In a lobbying season already booming with business from battles over health care, firms are also closely monitoring the debate over Washington’s response to the market crisis. The financial services industry has poured more than $220 million into lobbying in 2009, much of it in anticipation of this Congressional effort now beginning. As usual for major financial services legislation, lawmakers have heard an earful from small community banks and large Wall Street banks, as well as from insurance companies, credit card companies, credit unions, mutual funds and hedge funds…
Gazing across a hearing room jammed Wednesday morning with lobbyists and lawyers, Representative Barney Frank, Democrat of Massachusetts and the chairman of the House Financial Services Committee, made an observation about a proposed amendment that some lobbyists interpreted as a comment about the keen interest of their clients.
“Watching sausage being made and watching legislation being made isn’t always attractive,” Mr.
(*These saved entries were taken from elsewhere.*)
## CaMgPd₆ (No. 123)
SCAN results
density of electronic states g(E) within roughly 0.2 eV on either side of the Fermi level: 0.846 states/eV per atom

## LaIrAl₃ (No. 107)
N12 results
V/N: 19.6 Å³ per atom

## ordered Hf₀.₅Zr₀.₅Si (No. 38)
DFT (PBEsol) results
V/N: 16.9 Å³ per atom

## CuAgGa₂Br₈ (No. 5), at 4.5 GPa
HSE06 hybrid DFT results
computed band-gap energy: 3.46 eV

## MgPbSn₂Te₄ (No. 10)
DFT (PBEsol) results
ΔEf: -0.42 eV per atom

## RuSi₂Al₆ (No. 189), on the lattice of RuGa2Al6
HSE06 hybrid DFT results
computed band-gap energy: 0.00 eV

## PtAgGa₆ (No. 187)
DFT (PBEsol) results
lowest zone-center optical phonon frequency (negative if imaginary): -60.09 cm^-1

## ordered Sr₀.₅Ba₀.₅Br (No. 166), on the lattice of SrCaBr2
DFT (PBEsol) results
remark: without LO-TO splitting
top zone-centre optical mode: 174 cm^-1

## Sn₅Ge₄C₃ (No. 156)
DFT (PBEsol) results
V/N: 19.5 Å³ per atom

## K₂BeO₂ (No. 139)
HSE06+BSE results
EB of the lowest-lying direct exciton: 1.137 eV
refractive index n at 589 nm with electron-hole interaction: 1.750

## AgCu₂PS₄ (No. 121)
r²SCAN+D4 results
ΔEf: -0.40 eV per atom

## Pb5C4Ge (I-4m2)
PET-MAD-S 1.6 (machine-learned potential) results
Voigt–Reuss–Hill shear modulus: 29.59 GPa
E_VRH: 77.60 GPa
elastic stiffness c11: 120.8 GPa
elastic stiffness c12: 32.41 GPa
elastic stiffness c13: 54.26 GPa
elastic stiffness c33: 93.04 GPa

## SrPdRhGe₂ (No. 119)
MS-B86bl results
density of electronic states g(E) within roughly 0.2 eV on either side of the Fermi level: 0.651 states/eV per atom

## Au2PdCuIn2 (P-4m2)
SevenNet-l3i5 (machine-learned potential) results
V/N: 20.8 Å³ per atom

## Ge₂P₃N (No. 4)
DFT (PBEsol) results
polycrystalline shear wave velocity: 3.078 km/s
Debye temperature from elastic constants: 403.6 K

## AgBC₄P₂N₂ (No. 35)
AM05 results
remark: doubtful
average electron effective mass: 3.02 m₀

## Pb₃Ge₂Se₂Te₃ (No. 44)
r2SCAN meta-GGA results
average electron effective mass: 0.17 m₀

## HfSn₄S₆Se₄ (No. 156), -0.75% biaxial strain in the (0001) plane
PET-OMat-S+D3(BJ) (machine-learned potential) results
remark: without LO-TO splitting
top zone-centre optical mode: 351 cm^-1

## Na₃Li₃TePo₂ (No. 44), +1.5% uniaxial strain along [001]
DFT (PBEsol) results
computed smallest direct gap: 1.713 eV

## ordered Si₀.₅Sn₀.₅ (No. 51), at 2 GPa
HSE06 hybrid DFT results
computed smallest direct gap: 0.286 eV

## PdIn₂ (No. 123)
optB88-vdW results
computed band-gap energy: 0.00 eV

## ordered Ta₀.₇₅Nb₀.₂₅ (No. 63)
optB86b-vdW results
remark: doubtful: it includes the strain energy of another functional's geometry
ΔEf: 0.00 eV per atom

## chalcopyrite silver aluminum disulfide, +1% uniaxial strain along [001]
r2SCAN meta-GGA results
average lateral strain: -0.401 %

## ordered Fr₂KI₂.₅Br₀.₅ (No. 12)
r2SCAN meta-GGA results
V/N: 54.3 Å³ per atom

## GaNbO4 (I41md)
DFT (PBEsol) results
lowest zone-center optical phonon frequency (negative if imaginary): 36.90 cm^-1
mean clamped-ion dielectric constant: 5.756
average κL at room temperature: 3.516 W m⁻¹ K⁻¹
lattice thermal conductivity perpendicular to the c axis at room temperature: 3.691 W m⁻¹ K⁻¹
κL,c(300 K): 3.166 W m⁻¹ K⁻¹
average lattice thermal conductivity of the isotopically pure crystal at room temperature: 3.518 W m⁻¹ K⁻¹

## Sr2AuO2Br (R-3m)
DFT (PBEsol) results
remark: without LO-TO splitting
top zone-centre optical mode: 596 cm^-1

## CaNi₃B (No. 99)
DFT (PBEsol) results
V/N: 12.2 Å³ per atom

## InGeAlTe₃ (No. 156)
LAK results
remark: doubtful: it relaxed to a cell whose proportions differ from the given one's by over 8%
computed band-gap energy: 0.00 eV

## RbPN2 (Fd-3m)
GAM results
εs: 13.4

## ordered W₀.₇₅Mo₀.₂₅S₀.₅Se₁.₅ (No. 156), -0.75% biaxial strain in the (0001) plane
rVV10 results
remark: without LO-TO splitting
top zone-centre optical mode: 402 cm^-1

## Sc6Bi2SbS3 (C2/m), -1.6% uniaxial strain along [010]
r2SCAN meta-GGA results
cell parameter a: 6.766 Å
cell length b: 11.50 Å
c-axis lattice parameter: 7.010 Å
crystallographic density Dx: 5.814 g/cm^3
mean nearest-neighbour distance: 2.707 Å
minimum first-shell coordination distance d_min of Sb: 2.910 Å

## Ca₂Rh₃Sb (No. 166)
PET-OMAD-S (machine-learned potential) results
bulk modulus K: 115 GPa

Frank said.
Even though President Obama vowed to change the culture of corporate influence on Washington, the administration has contributed, albeit inadvertently, to making this a banner year for lobbyists. As the White House has awakened the alphabet soup of federal agencies from their deregulatory slumber of the previous eight years, lobbying shops have emerged to fight for their clients’ newfound interests.
In the case of financial overhaul legislation, the corporate interests have particular sway with moderate and conservative Democrats, whose votes are essential for the legislation to progress through Congress. So far the lobbyists have been moderately successful in influencing the contours of the legislation, judging by the ever-growing list of exemptions from tougher oversight of derivatives and from supervision by the proposed consumer financial protection agency.
In other words, as much as we hope to have gained by electing someone to clean house, we still have to remove the rest of the vermin from the nest.
Business as usual in Congress – since the 1994 Contract on America – is how we received the extra dose of “screw the citizens of America” from the lawyers and professional corporate pimps sitting in control of our government. Everyone from the Chamber of Commerce to your friendly neighborhood realtor is trying to prevent oversight of fraudulent practices.